Risk parity – also known as risk premia parity – rejects the traditional portfolio in favour of one that diversifies across asset classes. Instead of allocating along the lines of targeted return and determining how much each portion of the portfolio might deliver, the level of risk is equalised across all asset classes.
So, in risk parity the allocation to each of the asset classes is set so the volatility is the same in each case. Sounds difficult, but the job of a risk parity manager is “not enormously complicated”, says AQR Capital Management principal Mike Mendelson, as it is all about building risk diversification.
“The objective of risk parity is to make risk matter in all the portfolio, but not for any of it to matter too much,” he says. “Conceptually, all you are trying to do is use what is supposed to be diversification to get a higher risk-adjusted return. But you will only get that if you are properly risk adjusted.”

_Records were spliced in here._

- Si2Ge3C (Imm2, no. 44): MS-B86bl volume 18.0 Å³ per atom
- Cu2SiSe3 (Imm2, no. 44): optB88-vdW volume 21.8 Å³ per atom
- V2Pt (Fmmm): PET-OMat-S (machine-learned potential) volume 14.2 Å³ per atom
- Ti4VIr3 (I4/mmm, no. 139): DFT (r2SCAN) volume 14.7 Å³ per atom
- TiW2Co (Imm2): DFT (PBEsol) volume 14.3 Å³ per atom
- Ba2HgSOBr2 (Cm, no. 8): mBEEF volume 32.6 Å³ per atom
- Nb2C (P-3m1), +1.6% biaxial strain in the (10-10) plane: DFT (PBEsol) volume 14.0 Å³ per atom
- ZrSe2 (R-3m), at 3 GPa: CHGNet 0.3.0+D3(BJ) (machine-learned potential) volume 23.1 Å³ per atom
- Mg2Pb3S3Se2 (R-3m), -2% biaxial strain in the (10-10) plane: hybrid DFT (HSE06) volume 23.5 Å³ per atom
- Cs3KAu2As2 (Pm, no. 6): DFT (r2SCAN) volume 35.5 Å³ per atom
- Al4P3Sb (Amm2): vdW-DF3-opt2 volume 22.7 Å³ per atom
- HgAlSeI (P3m1, no. 156): DFT (r2SCAN) volume 32.8 Å³ per atom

This cannot be achieved in a traditional portfolio, says Mendelson, not because traditional managers have got it wrong, but because traditional allocation is driven by a very strict ‘no leverage’ constraint. To achieve that, investors need a 60/40 – or similar – portfolio which is very concentrated in terms of risk.
Bond function
Many will see risk parity as a multi-asset portfolio, says First Quadrant co-head, global macro Ed Peters, very similar to diversified growth funds (DGFs). However, the difference between a multi-asset portfolio and a DGF is in the function of the bonds in the portfolio, he says.
In DGFs, bonds are used much like in a regular balanced portfolio to reduce volatility, but this also reduces returns because managers tend to use intermediate duration bonds.
“As equities fall in value, sovereign bonds increase, so there is a negative correlation,” says Peters. “There is also a deflation hedge – when an economy is weakening, bonds will have a capital gain.”
But traditional portfolios do not see much increase when equities are on the slide because there is not enough risk, so risk parity managers will increase the duration of the bonds. “This way you get truly diversified portfolio and make money when markets go down as well as up.” Peters claims such a strategy will deliver an equity-like return with 9% risk – equities may be around 17% – and only a 50% correlation to equities rather than the 90% correlation most DGFs display. This is achieved by the use of long-dated (20-year) zero coupon bonds.
There are five key markets targeted by the risk parity managers – US, UK, Germany, Japan and Australia. Occasionally, Canada may be the sixth, but they are selected because they are all highly rated, very liquid government bonds.
Using leverage
However, there is not a global supply of 20-year zero coupons bonds, so risk parity managers will leverage 10-year bonds in the futures market. The managers do this by buying more than the face value of the bonds to back up their position, typically 2:1 or 3:1 the face value of the bonds. This is where some people tune out – when they hear the word leverage – but this “economic leverage” is quite different from the leverage used within the normal securitisation model, with its accompanying counterparty risks we are now so familiar with, says Peters (see on page 3).
Mendelson agrees, pointing out that many investors will already be comfortable with this form of leverage. “Institutional investors are already using leverage in hedge funds, real estate and so on. It is about the judicious use of leverage, not what happened to make the world the way it is today.”
Universities Superannuation Scheme co-head of multi-asset allocation Arne Hassel believes risk parity makes sense as a long-term approach to strategic allocation. “It puts the emphasis on diversification without having strong views on the long-term returns of different asset classes. Over the past few years it has been a great strategy because of the large allocation to the rallying bond markets.”
This success is also the biggest hurdle for the strategy now, says Hassel, as many funds may feel they are late to the party and bonds are too expensive, but bonds do not have to continue to rally to be a good investment.